Remind you of anything?

That Warriors team looked good down the home stretch, going 15-5 to end the regular season, including six straight wins at home to end. Curry went thermonuclear, averaging 37 points over his final 22 games.

The Warriors made the play-in tournament, but lost both games.

They ran out of gas.

And that’s my fear with this season’s Warriors, too.

Now, it should be noted that these Dubs are in a much different situation. They’re deeper. They’re more talented.

But they started sprinting on Jan. 27 — the game Kerr made Green the team’s starting center — and they need to make it to mid-April to merely make the postseason. And we saw some sputtering this week.

The Warriors’ loss to the Clippers on Wednesday and near-loss to the Jazz on Thursday showed a team pushing up against its limits. This, like the 2021 team, is a one-trick pony. It’s a hell of a trick, but can it get them to the finish line?

And if it can, will it take them any further?

The good news is that these Warriors have Thompson in the fold. Whether he’s coming off the bench, as he did Thursday, or in the starting lineup, he’s a quality NBA player. (Whatever you want to say about Thompson, that much is true.) Chris Paul should return to the fold after the All-Star break, too. Jonathan Kuminga and Brandin Podziemski look like they’ll be solid — if not stellar — NBA players for the next decade.

The overall quality is markedly better than in ’21.

Remember: The 2021 Warriors were relying on Poole; Mulder, who played 17 NBA games after that season; Kent Bazemore, a starter for that stretch, played 39 more games; and JTA, who, while a positive player for that Dubs team, hasn’t found a serious role since.

So yeah, a little different than two Hall of Famers (albeit in the twilights of their careers) and two promising players 21 and under.

But the formula for success is still the same. While other teams rely on their talent to make the playoffs in the regular season, the Warriors are working for their spot in the postseason.

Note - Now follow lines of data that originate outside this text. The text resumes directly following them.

Relaxed surfaces of Bi12AuTa3O28 (P1)

Miller indices refer to the conventional cell with roughly a = 7.9 Å, b = 10.9 Å, c = 7.6 Å, alpha = 90.0°, beta = 90.0°, gamma = 89.5°. A slab's termination, or an adsorbate's site, needn't be the most stable one. Unless it was free, the lattice is the bulk crystal's, which may come from another functional.

A (001) slab (2 Au, 24 Bi, 56 O and 6 Ta atoms), relaxed in r2SCAN with the first 34 atoms held:
88
Lattice="7.9162 0 0 0.0404 10.8525 0 0 0 28.8437" pbc="T T F"
Bi 3.589 5.266 11.586
Ta 7.839 5.419 11.631
Bi 7.555 10.712 11.625
Ta 3.928 10.828 11.62
O 1.504 6.656 11.949
O 5.445 1.215 11.983
O 2.525 1.281 11.97
O 6.456 6.677 11.972
O 3.945 3.783 13.15
O 7.836 9.346 13.221
Bi 5.982 2.717 13.458
Bi 1.876 2.761 13.477
Bi 2.037 8.165 13.497
O 3.964 10.181 13.536
O 7.907 1.447 13.632
O 0.023 4.83 13.561
Bi 5.767 8.188 13.602
O 3.868 6.913 13.757
O 2.359 1.225 15.116
O 5.268 1.428 15.116
O 6.274 6.625 15.144
O 1.109 6.951 15.087
Bi 0.295 0.08 15.38
Ta 0.047 5.384 15.447
Au 3.958 10.82 15.441
Bi 4.355 5.489 15.471
O 2.438 9.511 15.748
O 5.494 9.529 15.742
O 1.455 4.133 15.813
O 6.404 4.14 15.818
O 0.039 1.576 16.918
O 4.029 6.893 17.069
Bi 5.891 2.582 17.263
Bi 1.921 8.033 17.324
O 6.283 6.423 7.384
O 1.224 6.736 7.431
O 4.982 1.568 7.489
Au 3.709 0.043 7.709
O 2.053 1.206 7.71
Bi 4.454 5.317 7.74
Bi 0.323 10.751 7.71
O 2.307 9.499 7.808
O 5.36 9.716 7.948
Ta 7.918 5.508 8
O 1.117 3.976 8.098
O 6.227 4.097 8.206
O 4.037 6.788 9.221
O 7.531 1.411 9.273
Bi 5.632 2.39 9.293
Bi 1.978 8.022 9.316
Bi 5.9 8.309 9.365
O 0.09 9.443 9.434
Bi 1.914 2.597 9.514
O 3.927 3.824 9.563
O 7.927 6.093 9.755
O 4.102 1.005 9.946
O 2.906 9.389 10.946
O 6.773 3.862 11.174
O 5.638 9.609 11.235
O 1.681 4.185 11.357
Bi 2.149 2.666 17.303
O 4.004 3.861 17.334
Bi 6.104 8.128 17.326
O 3.931 0.467 17.402
O 7.934 5.877 17.431
O 0.076 9.261 17.357
O 6.518 4.006 19.029
O 2.573 9.399 19.011
O 1.632 4.075 19.091
O 5.571 9.468 19.081
Bi 3.706 5.441 19.249
Bi 7.635 0.066 19.266
Ta 3.935 0.07 19.36
Ta 7.915 5.51 19.385
O 5.507 1.204 19.692
O 2.649 1.402 19.691
O 1.558 6.689 19.668
O 6.623 6.836 19.733
O 0.063 1.818 20.631
O 4.009 3.956 20.723
O 4.021 7.246 20.665
O 0.038 9.457 20.727
Bi 6.154 3.055 20.927
Bi 2.209 8.466 20.932
Bi 1.834 3.003 21
Bi 5.795 8.429 21.004
O 0.034 4.628 21.118
O 3.965 10.066 21.09

A (001) slab (2 Au, 24 Bi, 56 O and 6 Ta atoms), relaxed in r2SCAN with the first 36 atoms held:
88
Lattice="7.9162 0 0 0.0404 10.8525 0 0 0 28.851" pbc="T T F"
O 2.369 1.206 11.317
O 6.284 6.606 11.345
Bi 0.304 0.06 11.581
Ta 0.056 5.365 11.649
Au 3.968 10.8 11.642
Bi 4.364 5.469 11.673
O 5.504 9.509 11.944
O 1.464 4.114 12.015
O 6.414 4.12 12.019
O 2.447 9.491 11.95
O 0.048 1.556 13.12
O 4.039 6.873 13.271
Bi 2.102 2.629 13.532
Bi 5.9 2.563 13.465
Bi 1.93 8.013 13.526
O 3.902 0.566 13.556
O 7.912 5.948 13.577
Bi 6.06 8.086 13.571
O 4.019 3.911 13.702
O 0.098 9.283 13.764
O 6.788 3.834 15.132
O 2.858 9.278 15.087
O 5.596 9.598 15.144
O 1.644 4.129 15.19
Bi 3.589 5.266 15.424
Ta 7.839 5.419 15.47
Bi 7.555 10.712 15.464
Ta 3.928 10.828 15.458
O 5.445 1.215 15.821
O 2.525 1.281 15.809
O 1.504 6.656 15.787
O 6.456 6.677 15.81
O 3.945 3.783 16.989
O 7.836 9.346 17.06
Bi 5.982 2.717 17.297
Bi 2.037 8.165 17.335
O 6.755 3.894 7.432
O 2.795 9.364 7.458
O 5.631 9.527 7.621
O 1.686 4.09 7.659
Bi 3.49 5.369 7.814
Bi 7.459 10.746 7.803
O 5.57 1.128 8.028
Ta 7.912 5.17 8.036
O 1.587 6.556 7.989
Ta 3.998 10.608 8.041
O 2.824 1.275 8.089
O 6.735 6.639 8.18
O 3.946 3.814 9.287
O 7.856 9.26 9.325
Bi 2.008 2.656 9.435
Bi 5.966 2.662 9.447
Bi 2.002 8.119 9.42
O 7.883 1.218 9.531
Bi 5.92 8.064 9.54
O 3.86 6.656 9.551
O 7.886 4.606 9.805
O 3.955 10.062 9.823
O 1.094 6.859 11.118
O 5.267 1.414 11.247
O 7.894 1.54 17.28
Bi 1.81 2.752 17.277
O 3.879 6.939 17.437
Bi 5.7 8.189 17.381
O 3.926 10.156 17.361
O 7.904 4.95 17.476
O 5.383 1.338 19.048
O 2.41 1.358 19.079
O 1.392 6.823 19.06
O 6.272 6.752 19.139
Bi 4.242 5.323 19.306
Bi 0.199 10.721 19.263
Au 3.922 10.826 19.312
Ta 7.912 5.294 19.436
O 5.423 9.491 19.553
O 2.334 9.605 19.616
O 1.312 3.999 19.787
O 6.367 4.138 19.776
O 7.898 1.436 20.709
O 3.913 3.541 20.716
O 7.873 8.999 20.657
O 3.921 6.803 20.755
Bi 5.704 2.299 20.995
Bi 1.742 7.748 20.973
Bi 6.016 7.892 20.986
O 3.909 0.698 21.149
Bi 2.113 2.361 21.05
O 7.911 6.23 21.15

A (011) slab (2 Au, 24 Bi, 56 O and 6 Ta atoms), relaxed in r2SCAN with the first 37 atoms held:
88
Lattice="7.9162 0 0 0.05 13.2541 0 0 0 26.7516" pbc="T T F"
O 0.05 11.012 11.157
O 2.457 7.513 11.28
O 5.514 7.532 11.285
Bi 3.599 2.058 11.685
Bi 1.94 5.397 11.716
Bi 6.042 12.15 11.746
Ta 7.848 2.157 11.81
Bi 6.07 5.432 11.795
Au 3.978 8.761 11.782
Bi 0.354 8.888 11.798
Bi 1.936 12.175 11.787
O 4.005 13.199 12.109
O 2.419 9.976 12.242
O 5.328 10.141 12.359
O 0.108 6.298 12.642
O 1.514 2.985 12.783
O 6.466 2.989 12.813
O 0.032 0.564 13.048
O 2.868 5.532 13.721
O 3.952 8.163 13.703
O 0.098 9.224 13.917
O 5.606 5.76 13.951
O 3.878 2.154 14.408
O 1.514 11.951 14.487
O 6.464 11.953 14.494
Bi 5.95 9.848 14.779
Bi 2.047 3.327 14.917
Bi 7.565 6.487 14.855
Ta 3.937 6.585 14.917
Bi 2.152 9.863 14.872
Ta 0.106 13.184 14.909
Bi 4.364 0.001 14.989
Bi 5.776 3.285 15.016
O 6.284 1.119 15.376
O 7.846 4.451 15.372
O 1.119 1.418 15.517
O 4.069 10.814 15.749
O 3.969 12.454 7.407
O 2.709 9.806 7.688
O 5.596 10.011 7.919
O 6.404 3.141 8.035
O 1.304 2.95 8.31
O 0.023 0.09 8.402
O 3.831 6.619 8.402
Bi 5.935 1.013 8.546
O 0.878 5.759 8.511
Ta 3.931 11.013 8.474
Bi 1.99 0.874 8.603
Bi 7.462 10.895 8.718
Ta 7.889 4.179 8.788
Bi 4.33 4.412 8.751
Bi 2.181 7.886 8.755
Bi 5.727 7.831 8.93
O 6.193 5.388 9.259
O 7.722 8.845 9.457
O 4.097 2.013 9.574
O 5.655 11.853 9.666
O 2.69 11.86 9.793
O 4.006 9.151 9.85
O 6.673 1.249 10.614
O 0.047 3.795 10.654
O 1.621 1.261 10.804
O 3.977 4.6 10.868
O 4.066 4.883 15.799
O 2.538 7.401 15.996
O 5.495 7.388 15.987
O 6.87 10.135 16.789
O 7.932 12.856 16.855
O 4.268 0.056 17.147
O 1.686 10.015 17.096
O 0.041 6.553 17.322
O 5.301 2.826 17.487
O 2.232 3.171 17.475
Bi 1.681 0.828 17.794
Bi 6.15 0.804 17.837
Bi 0.438 4.503 17.922
Bi 3.631 10.819 17.923
Bi 1.918 7.724 18.048
Au 3.862 4.229 18.092
Bi 5.859 7.472 18.112
Ta 7.906 10.954 18.167
O 3.945 8.637 18.257
O 7.845 1.801 18.522
O 2.334 5.535 18.486
O 5.344 5.483 18.568
O 1.676 11.985 18.679
O 6.473 12.218 18.874
O 7.86 9.631 19.355

A (01-1) slab (2 Au, 24 Bi, 56 O and 6 Ta atoms), relaxed in r2SCAN with the first 37 atoms held:
88
Lattice="7.9162 0 0 0.0307 13.2864 0 0 0 27.1694" pbc="T T F"
O 3.933 2.78 11.286
O 5.278 5.406 11.372
O 7.806 1.915 11.508
O 2.369 5.24 11.488
O 4.019 8.824 11.884
O 1.504 12.269 12.013
O 6.456 12.3 12.02
Bi 2.007 1.108 12.412
Bi 0.304 4.454 12.363
Bi 5.736 1.186 12.485
Au 3.928 4.397 12.477
Bi 5.9 7.584 12.465
Bi 2.102 7.678 12.482
Bi 3.589 10.923 12.515
Ta 7.839 11.074 12.464
O 0.048 6.563 12.762
O 1.644 9.858 12.977
O 6.788 9.583 13.098
O 3.837 0.232 13.345
O 2.407 3.503 13.481
O 5.464 3.514 13.466
O 3.902 6.003 13.688
O 1.079 1.028 14.411
O 7.939 11.702 14.382
O 6.243 0.794 14.645
O 3.945 10.608 14.648
O 0.058 4.375 15.085
O 2.525 7.883 15.121
O 5.445 7.836 15.168
Bi 5.982 9.913 15.512
Bi 1.876 9.96 15.502
Bi 4.324 0.052 15.567
Bi 1.89 3.199 15.621
Bi 6.02 3.285 15.615
Ta 3.887 6.613 15.584
Ta 0.047 13.239 15.607
Bi 7.515 6.522 15.655
O 3.506 1.216 7.831
O 1.133 9.322 8.05
O 7.432 6.87 8.357
O 6.241 9.679 8.575
Bi 2.527 12.808 8.716
O 4.184 6.362 8.845
O 0.506 0.106 8.938
O 5.486 3.634 8.85
O 2.597 3.535 9.028
Ta 7.915 8.632 9.201
Ta 4.048 2.289 9.309
Bi 2.095 5.55 9.274
Bi 7.609 2.061 9.394
Bi 6.024 5.618 9.404
Bi 4.38 8.944 9.465
Bi 6.395 11.755 9.554
O 5.721 1.143 9.693
O 4.417 11.052 10.068
O 7.854 4.803 10.159
O 3.098 0.74 10.29
O 6.107 7.802 10.363
O 1.322 7.892 10.444
O 7.757 10.329 10.598
O 5.561 5.38 15.79
O 2.576 5.194 16.163
O 4.041 2.111 16.375
O 0.094 8.904 16.52
O 6.385 12.453 16.645
O 7.839 1.712 16.732
O 1.383 12.594 16.778
O 3.938 6.847 17.433
O 2.804 10.292 17.484
O 5.574 9.824 17.739
O 7.379 6.376 17.783
O 1.923 3.185 18.009
O 3.975 13.18 18.043
Bi 2.475 5.626 18.408
Ta 0.221 1.986 18.615
Au 3.909 8.996 18.555
Bi 3.673 2.006 18.655
Bi 0.045 8.77 18.65
Bi 2.133 12.015 18.727
Bi 6.063 11.963 18.73
O 0.105 10.971 18.816
O 4.27 4.653 18.969
O 6.999 0.589 19.139
O 2.138 8.128 19.076
O 7.255 3.458 19.162
O 1.801 1.062 19.394
Bi 5.969 5.859 19.389
O 5.122 7.784 19.628

A (1-10) slab (2 Au, 24 Bi, 56 O and 6 Ta atoms), relaxed in r2SCAN with the first 37 atoms held:
88
Lattice="7.637 0 0 -0.018 13.4567 0 0 0 27.601" pbc="T T F"
O 2.009 3.995 11.502
Bi 5.771 1.004 11.847
Bi 1.961 1.185 11.841
O 7.359 2.534 11.82
Ta 3.901 4.467 11.76
O 3.56 6.366 11.849
Au 0.064 11.187 11.832
Ta 3.88 11.193 11.792
O 3.506 13.075 11.845
Ta 0.08 4.427 11.891
Bi 5.723 7.747 11.866
Bi 1.891 7.914 11.881
O 7.379 9.21 12.056
O 5.829 4.885 12.194
O 5.795 11.696 12.209
O 4.22 2.534 12.305
O 4.244 9.273 12.316
O 0.44 4.604 13.767
O 0.361 11.32 13.834
O 3.616 4.489 13.911
O 3.56 11.199 13.864
O 6.025 0.932 14.064
O 1.541 7.505 14.14
O 1.7 0.858 14.214
O 5.891 7.633 14.169
Bi 3.85 2.422 14.808
Bi 3.881 9.142 14.786
Bi 5.853 12.238 14.841
Bi 5.737 5.458 14.912
Bi 1.983 12.141 15.128
Bi 1.953 5.425 15.163
Bi -0.002 8.558 15.227
Bi 0.099 1.795 15.303
O 5.473 10.079 15.825
O 2.123 3.259 15.951
O 5.41 3.41 15.976
O 2.177 10.021 15.997
O 4.103 2.693 7.427
O 3.712 9.437 7.604
O 7.497 2.656 7.718
O 5.937 5.42 7.805
O 1.59 5.532 7.925
O 1.724 12.244 8.04
O 5.778 12.416 8.031
Bi 3.916 0.66 8.249
Bi 3.78 7.316 8.317
Bi 5.666 10.312 8.423
Bi 5.72 3.494 8.476
Bi 1.629 3.509 8.616
Bi 7.621 6.44 8.903
Bi 2.112 10.315 8.886
Bi 0.048 13.231 8.918
O 5.461 1.588 9.486
O 2.168 7.887 9.541
O 2.336 1.213 9.614
O 5.291 8.118 9.583
O 7.445 4.377 9.798
O 4.331 4.282 9.928
O 4.12 10.918 9.866
O 7.321 11.099 9.854
O 0.428 6.358 11.342
O 1.978 10.722 11.374
O 0.37 13.142 11.352
O 7.447 6.418 15.835
O 7.416 13.19 16.025
O 4.144 13.26 16.001
O 4.166 6.507 16.145
O 0.407 1.718 17.639
O 2 12.76 17.733
O 0.341 8.453 17.756
Ta 3.922 13.282 17.839
O 2.012 5.973 17.99
Ta 3.957 6.543 17.986
O 3.515 1.675 18.147
Bi 5.723 9.905 18.088
O 7.344 11.273 18.069
Bi 5.673 3.167 18.173
Bi 1.89 3.282 18.172
Bi 1.916 9.959 18.152
O 5.769 0.162 18.33
O 7.398 4.491 18.344
Au 0.074 6.484 18.264
O 3.449 8.376 18.267
O 4.175 11.376 18.322
Ta 0.083 13.253 18.3
O 4.154 4.624 18.445
O 5.75 6.904 18.493
O 0.484 0.021 19.987

A (100) slab (2 Au, 24 Bi, 56 O and 6 Ta atoms), relaxed in r2SCAN with the first 41 atoms held:
88
Lattice="7.637 0 0 -0.028 10.8525 0 0 0 30.4295" pbc="T T F"
Bi 3.899 0.142 12.142
O 5.491 1.511 12.43
Ta 3.891 5.434 12.445
O 1.999 4.9 12.514
O 5.881 9.411 12.531
O 2.195 1.565 12.604
Ta 0.07 5.478 12.574
O 5.819 6.027 12.55
O 1.531 9.29 12.582
Bi -0.012 10.781 12.842
O 7.349 3.907 13.631
O 4.209 4.192 14.023
O 0.43 6.725 13.988
O 3.606 6.717 14.172
Bi 1.951 2.828 14.441
Bi 5.727 8.09 14.411
Bi 5.761 2.685 14.552
Bi 1.943 8.211 14.633
O 7.361 9.628 14.902
O 0.378 1.344 14.951
O 4.216 9.564 15.063
O 3.514 1.563 15.366
Bi 3.84 5.574 16.113
Ta 3.888 0.01 16.43
O 6.015 3.931 16.388
O 1.96 10.267 16.44
Au 0.072 0.028 16.466
O 5.803 0.662 16.471
O 2.113 6.922 16.545
O 5.4 7.06 16.476
O 1.69 3.959 16.553
Bi 0.089 5.358 16.882
O 7.359 9.414 17.81
O 0.369 1.314 18.007
O 4.224 9.618 17.983
O 3.568 1.234 18.103
Bi 5.861 2.649 18.281
Bi 1.871 8.263 18.431
Bi 5.703 8.119 18.517
Bi 1.991 2.739 18.571
O 7.398 4.213 18.797
O 4.01 0.336 7.151
Bi 3.943 5.153 8.08
O 5.216 3.46 8.584
O 2.122 6.694 8.624
Ta 3.753 10.826 8.827
O 2.163 4.115 8.922
Bi 0.374 5.416 8.916
O 5.443 6.269 9.026
O 1.87 10.516 9.15
O 7.376 8.814 9.264
O 4.107 9.007 9.357
Au 7.549 10.786 9.403
O 5.678 0.356 9.712
O 0.131 1.852 9.791
O 3.62 1.473 10.212
Bi 1.937 8.161 10.205
Bi 5.749 2.637 10.372
Bi 5.676 7.885 10.4
Bi 1.936 2.926 10.748
O 7.3 4.123 10.891
O 0.431 6.51 10.855
O 4.231 4.022 11.201
O 3.525 6.935 11.36
O 4.169 4.14 18.867
O 0.478 6.655 18.875
O 3.541 6.838 19.025
Ta 3.87 5.426 20.364
Ta 0.027 5.568 20.448
O 5.798 5.995 20.42
O 5.732 9.298 20.443
Bi 3.866 10.769 20.402
O 1.94 4.724 20.535
O 1.911 9.318 20.642
O 2.267 1.708 20.76
O 5.642 1.409 20.918
Bi 0.034 0.132 21.019
O 4.323 4.028 21.681
O 7.358 4.015 21.691
O 0.471 6.902 21.655
O 3.46 6.8 21.75
Bi 1.776 3.106 22.215
Bi 5.684 8.392 22.347
Bi 5.834 2.75 22.527
Bi 2.087 8.255 22.453
O 3.999 9.724 22.456
O 0.249 1.615 22.61
O 7.32 9.688 22.657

And they’re working hard. These last few weeks have been a grind.

It’s a shame such effort is novel in this league — it certainly makes for a better product — but there’s a reason most teams coast: They want to have something in the tank for the “real” season.

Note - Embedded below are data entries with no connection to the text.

49
Lattice="-9.127 4.5635 0 -9.127 -9.127 0 4.5635 0 12.9044" pbc="T T T"
Pb -9.076 -4.578 0.005
Pb -13.662 -0.037 0.019
Pb -9.088 -0.016 0.032
Te -6.788 -2.285 0.098
Pb -4.495 -0.014 0.147
Te -11.421 2.189 0.07
Te -0.345 0.035 2.569
Te -13.572 -4.469 3.029
Pb -6.733 2.14 3.045
Pb -11.406 -6.798 3.217
Pb -6.83 -6.828 3.209
Pb -11.381 -2.258 3.21
Pb -2.255 -2.319 3.227
Te -9.127 -4.552 3.264
Te -4.55 -4.574 3.323
Pb -6.823 -2.309 3.28
Te -4.497 -0.067 3.449
Te -9.039 0.026 3.365
Te 1.491 -0.216 4.902
Sn -13.88 -4.395 6.283
Te -11.51 -6.665 6.403
Sn -9.202 -4.517 6.414
Te -11.422 -2.375 6.402
Te -6.541 -6.416 6.521
Sn -4.476 -4.428 6.468
Te -6.717 -2.332 6.5
Sn -4.568 -0.157 6.514
Sn -9.081 -0.012 6.477
Te -1.937 -2.214 6.564
Te -6.695 1.776 6.712
Sn -0.383 0.27 6.958
Te -13.77 -4.593 9.335
Te -9.113 -4.544 9.555
Pb -11.474 -2.303 9.596
Pb -2.336 2.345 9.634
Pb -6.861 -6.768 9.658
Te -4.506 -4.54 9.69
Pb -6.848 -2.268 9.681
Te -9.149 -0.078 9.731
Pb -6.908 2.201 9.718
Pb -2.263 -2.279 9.76
Te -4.506 -0.016 9.763
Te 0.038 0.009 9.982
Pb -13.649 -4.579 12.519
Pb -9.048 -4.543 12.804
Te -11.416 -2.34 12.821
Te -2.24 2.281 12.812
Te -6.793 -6.816 12.855
Te -6.782 -2.285 12.889

One interstitial Te atom (Pb18Sn6Te25, charge -3, atomic moments summing to 0.5 μB), relaxed in r2SCAN+rVV10:
49
Lattice="-9.127 4.5635 0 -9.127 -9.127 0 4.5635 0 12.9044" pbc="T T T"
Pb -9.233 -0.115 0.049
Te -11.546 2.116 0.016
Te -11.49 -2.362 0.072
Te -6.917 -2.373 0.136
Pb -4.675 -0.079 0.072
Te -6.916 2.158 0.141
Pb -13.92 -4.645 0.406
Pb -7.073 -5.475 2.135
Pb -10.036 -6.703 2.703
Te -15.137 -3.49 3.214
Pb -12.1 -2.591 3.17
Pb -2.372 -2.371 3.187
Pb -6.864 2.282 3.249
Pb -6.671 -1.954 3.326
Te -9.115 0.043 3.338
Te -12.722 -5.628 3.378
Te -4.318 0.043 3.407
Te -0.149 -0.382 3.526
Te -4.6 -4.368 3.567
Te -9.16 -3.9 3.784
Sn -13.672 -4.606 6.034
Te -11.503 -2.274 6.286
Sn -9.135 0 6.316
Sn -4.468 0.032 6.424
Te -7.026 -6.798 6.495
Sn -4.592 -4.559 6.478
Sn -0.029 0.03 6.47
Te -6.873 2.217 6.51
Te -2.339 -2.342 6.567
Te -6.814 -2.214 6.585
Te -2.234 2.284 6.633
Sn -9.08 -4.519 6.656
Pb -11.486 -2.386 9.395
Pb -6.94 -6.849 9.571
Te -13.778 -4.679 9.61
Te -9.202 -0.087 9.648
Pb -6.919 2.255 9.627
Te -4.583 -4.626 9.724
Pb -6.89 -2.298 9.707
Pb -2.341 -2.274 9.699
Pb -2.298 2.309 9.688
Te -0.047 -0.075 9.81
Te -4.589 -0.042 9.78
Te -9.156 -4.594 9.953
Te -11.54 -2.536 12.411
Pb -9.233 -0.13 12.712
Pb -4.693 4.448 12.748
Te -6.932 -7.014 12.821
Pb -4.788 -4.673 12.762

Pb in place of one Te atom (Pb19Sn6Te23, charge +4), relaxed in r2SCAN+rVV10:
48
Lattice="-9.127 4.5635 0 -9.127 -9.127 0 4.5635 0 12.9044" pbc="T T T"
Te -11.377 -6.79 0.015
Pb -4.487 0.089 0.053
Pb -2.688 -2.718 2.914
Pb -6.503 2.172 3.022
Pb -7.089 -6.954 3.081
Pb -11.357 -6.721 3.198
Te -4.835 -4.848 3.239
Pb -6.887 -2.251 3.192
Pb -11.365 -2.227 3.15
Te -4.461 -0.045 3.247
Te -9.113 0.093 3.227
Te -13.561 -4.582 3.277
Te -9.088 -4.531 3.259
Pb -0.133 -1.294 4.639
Sn -13.67 -4.416 6.387
Te -11.483 -2.305 6.423
Te -6.841 -2.276 6.424
Te -2.368 -2.302 6.402
Te -6.938 2.204 6.358
Te -11.462 -6.764 6.476
Te -6.808 -6.742 6.457
Sn -4.512 -4.52 6.477
Sn -9.057 -4.373 6.451
Sn -9.023 -0.128 6.476
Sn -4.445 0.029 6.485
Sn 0.045 0.699 6.803
Te -9.119 -4.525 9.608
Te -4.531 -4.528 9.604
Pb -11.418 -2.273 9.62
Te -9.152 -0.017 9.579
Te -4.556 0.029 9.576
Te 0.001 0.068 9.554
Pb -6.882 2.253 9.564
Pb -6.803 -6.707 9.74
Te -13.742 -4.557 9.692
Pb -2.251 -2.252 9.685
Pb -6.809 -2.241 9.67
Pb -2.305 2.385 9.696
Pb -13.702 -4.537 12.756
Pb -9.073 -4.472 12.777
Te 2.237 -2.298 12.839
Pb -9.168 -0.035 12.754
Pb -4.496 0.038 12.816
Te -2.313 -6.858 12.887
Pb -4.513 -4.454 12.854
Te -6.824 -2.233 12.888
Te -2.248 -2.224 12.879
Te -2.251 2.326 12.868

Pb in place of one Te atom (Pb19Sn6Te23, charge -2), relaxed in r2SCAN+rVV10:
48
Lattice="-9.127 4.5635 0 -9.127 -9.127 0 4.5635 0 12.9044" pbc="T T T"
Te -11.477 -6.831 0.016
Pb -18.236 -4.553 0.004
Pb -13.66 -4.573 0.012
Pb -9.09 -4.578 0.019
Pb -13.675 -0.015 0.046
Pb -9.098 0.001 0.013
Pb -11.355 -6.866 3.228
Te -13.752 -4.585 3.231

Even though these Warriors are more talented than the ’21 edition, they have to work as hard as them for roughly the same results.

And they will probably have to exert that effort for longer.

Curry cannot cool down from his latest stint of insane play. Kuminga and Podziemski can’t hit walls. Paul has to seamlessly reintegrate. Thompson might have to be a bench player.

But it’s Green is going to bear the brunt of this effort.

The Warriors are a game over .500 at the break, holding the final spot in the play-in tournament. To make the real playoffs (a top-six seed) and avoid a possible one-and-done scenario, they’ll need to win close to 20 of their 29 games remaining.

It’s a big ask for their big man. I don’t care how much basketball IQ you have — taking on 7-footers is tough when you’re only 6-foot-6.

Green at center was Kerr’s Get Out of Jail Free card during the team’s salad days. Tough game? Put in Draymond at the 5 — the contest was over in a flash.

But there’s a reason it was only used sparingly — every minute at the 5 is a tough minute for the Dubs’ big man. The idea for years was that playing Green at center would be a break-glass-in-case-of-emergency situation.

Kerr has changed his tune on that since Green returned from suspension.

“[But] He’s a little bit older, and we don’t have a good team around him,” Kerr added. “I think the 5 is really the perfect spot for him, where he is in his career, and where the league is and how everyone is playing.”

Maybe it’s passive-aggressive punishment; maybe this is such an emergency. Either way — or both ways — Green playing 30-plus minutes a night at the 5 is the best option for these Warriors to play winning basketball.

The good news is that the Warriors’ season has improved dramatically since Green returned. Of course it has.

The bad news is that it might not be sustainable enough to make this season one to remember.